Life income funds (LIFs) and locked-in retirement income funds (LRIFs) are tax-sheltered accounts used to pay out the accumulated value of a locked-in RRSP, locked-in retirement account (LIRA) or locked-in amounts under a registered pension plan (RPP).
Unlike the money you contribute to your personal RRSP, this money must be used to fund a retirement income.
These accounts are designed to provide an income that will last for a lifetime. But there are some restrictions. In most cases you can’t cash out your LIF or LRIF. The government sets both a minimum and maximum for the payments you can receive each year from your LIF or LRIF. Within this range however, you can control your investment options and the amount of your payments.
There are two major differences between the LIF and LRIF:
- In some provinces, remaining funds in a LIF must be converted to a life annuity by the end of the calendar year in which you turn 80. However, the LRIF doesn’t have to be converted to a life annuity.
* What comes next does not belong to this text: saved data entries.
Within ML-DFT-r2SCAN, Hf4NbSn3 in I4/mcm is found to have a σ_abs/V for a small spherical nanoparticle in water at λ = 700–1350 nm of 5.9 μm²/μm³.
Cr₅O₃ in I4/mcm, tetragonal was studied in ML-DFT-r2SCAN, where its σ_abs/V for a small spherical nanoparticle in water at λ = 700–1350 nm equals 5.9 μm²/μm³.
Within ML-DFT-r2SCAN, CaY₂Sc in P4mm, tetragonal is found to have a σ_abs/V for a small spherical nanoparticle in water at λ = 700–1350 nm of 6.1 μm²/μm³.
Within ML-DFT-r2SCAN, Mg₃Ni₂Ir₇ in R-3m, rhombohedral is found to have a σ_abs/V for a small spherical nanoparticle in water at λ = 700–1350 nm of 3.0 μm²/μm³.
VAl₃C₃ in P6₃/mmc, hexagonal was studied in ML-DFT-r2SCAN, where its σ_abs/V for a small spherical nanoparticle in water at λ = 700–1350 nm equals 6.5 μm²/μm³.
Pt₃NiAl₃Ge₂ in P-62m, hexagonal was studied in ML-DFT-r2SCAN, where its σ_abs/V for a small spherical nanoparticle in water at λ = 700–1350 nm equals 5.2 μm²/μm³.
Within ML-DFT-r2SCAN, La₃Cu₆Al₅ in Immm, orthorhombic is found to have a σ_abs/V for a small spherical nanoparticle in water at λ = 700–1350 nm of 5.1 μm²/μm³.
Within ML-DFT-r2SCAN, Ba₇Lu₉Al₃Si₃N₈ in P2₁/m, monoclinic is found to have a σ_abs/V for a small spherical nanoparticle in water at λ = 700–1350 nm of 6.4 μm²/μm³.
Within ML-DFT-r2SCAN, Mo₈PdS₈ in Fm-3m, cubic is found to have a σ_abs/V for a small spherical nanoparticle in water at λ = 700–1350 nm of 3.7 μm²/μm³.
Within ML-DFT-r2SCAN, LuSIn in P-62m, hexagonal is found to have a σ_abs/V for a small spherical nanoparticle in water at λ = 700–1350 nm of 5.0 μm²/μm³.
Ga2ZnSn2 in Ibam was studied in ML-DFT-r2SCAN, where its σ_abs/V for a small spherical nanoparticle in water at λ = 700–1350 nm equals 1.4 μm²/μm³.
Within ML-DFT-r2SCAN, ZrRh₆Al in Cmmm, orthorhombic is found to have a σ_abs/V for a small spherical nanoparticle in water at λ = 700–1350 nm of 3.1 μm²/μm³.
Within ML-DFT-r2SCAN, VGaNi₄AgPt₄ in I4/mcm, tetragonal is found to have a σ_abs/V for a small spherical nanoparticle in water at λ = 700–1350 nm of 2.8 μm²/μm³.
Sn₄AgAl₃ in P4/mmm, tetragonal was studied in ML-DFT-r2SCAN, where its σ_abs/V for a small spherical nanoparticle in water at λ = 700–1350 nm equals 1.5 μm²/μm³.
Mo2Cu in I4/mmm was studied in ML-DFT-r2SCAN, where its σ_abs/V for a small spherical nanoparticle in water at λ = 700–1350 nm equals 3.4 μm²/μm³.
Within ML-DFT-r2SCAN, LaPd8Zn4 in I4/mmm is found to have a σ_abs/V for a small spherical nanoparticle in water at λ = 700–1350 nm of 5.6 μm²/μm³.
Within ML-DFT-r2SCAN, Al₁₀Fe₅Pd₂Rh₃ in P-3m1, trigonal is found to have a σ_abs/V for a small spherical nanoparticle in water at λ = 700–1350 nm of 5.6 μm²/μm³.
NiRh₄N₅ in P4/mmm, tetragonal was studied in ML-DFT-r2SCAN, where its σ_abs/V for a small spherical nanoparticle in water at λ = 700–1350 nm equals 4.3 μm²/μm³.
Within ML-DFT-r2SCAN, HfMg₂ZrZn₂Rh₂ in P-4m2, tetragonal is found to have a σ_abs/V for a small spherical nanoparticle in water at λ = 700–1350 nm of 7.0 μm²/μm³.
Sr₃Zn₂ in Immm, orthorhombic was studied in ML-DFT-r2SCAN, where its σ_abs/V for a small spherical nanoparticle in water at λ = 700–1350 nm equals 6.1 μm²/μm³.
Within ML-DFT-r2SCAN, SrRuZn3 in Pm-3m is found to have a σ_abs/V for a small spherical nanoparticle in water at λ = 700–1350 nm of 14 μm²/μm³.
Within ML-DFT-r2SCAN, TaZrN in P4/nmm, tetragonal is found to have a σ_abs/V for a small spherical nanoparticle in water at λ = 700–1350 nm of 5.3 μm²/μm³.
Within ML-DFT-r2SCAN, AgGa₅Sr₄ in C2/m, monoclinic is found to have a σ_abs/V for a small spherical nanoparticle in water at λ = 700–1350 nm of 6.0 μm²/μm³.
Within ML-DFT-r2SCAN, Ti₆Ga₂N in I4₁22, tetragonal is found to have a σ_abs/V for a small spherical nanoparticle in water at λ = 700–1350 nm of 5.0 μm²/μm³.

- The calculation of the maximum amounts is different between the LIF and the LRIF.
In Manitoba and Saskatchewan, the prescribed retirement income fund (PRIF) serves as an alternative retirement option for locked-in amounts from the registered plans mentioned above. It’s designed to share the same flexibility as the LIF, with the added benefits of not having an annual maximum withdrawal limit, or cash out restriction.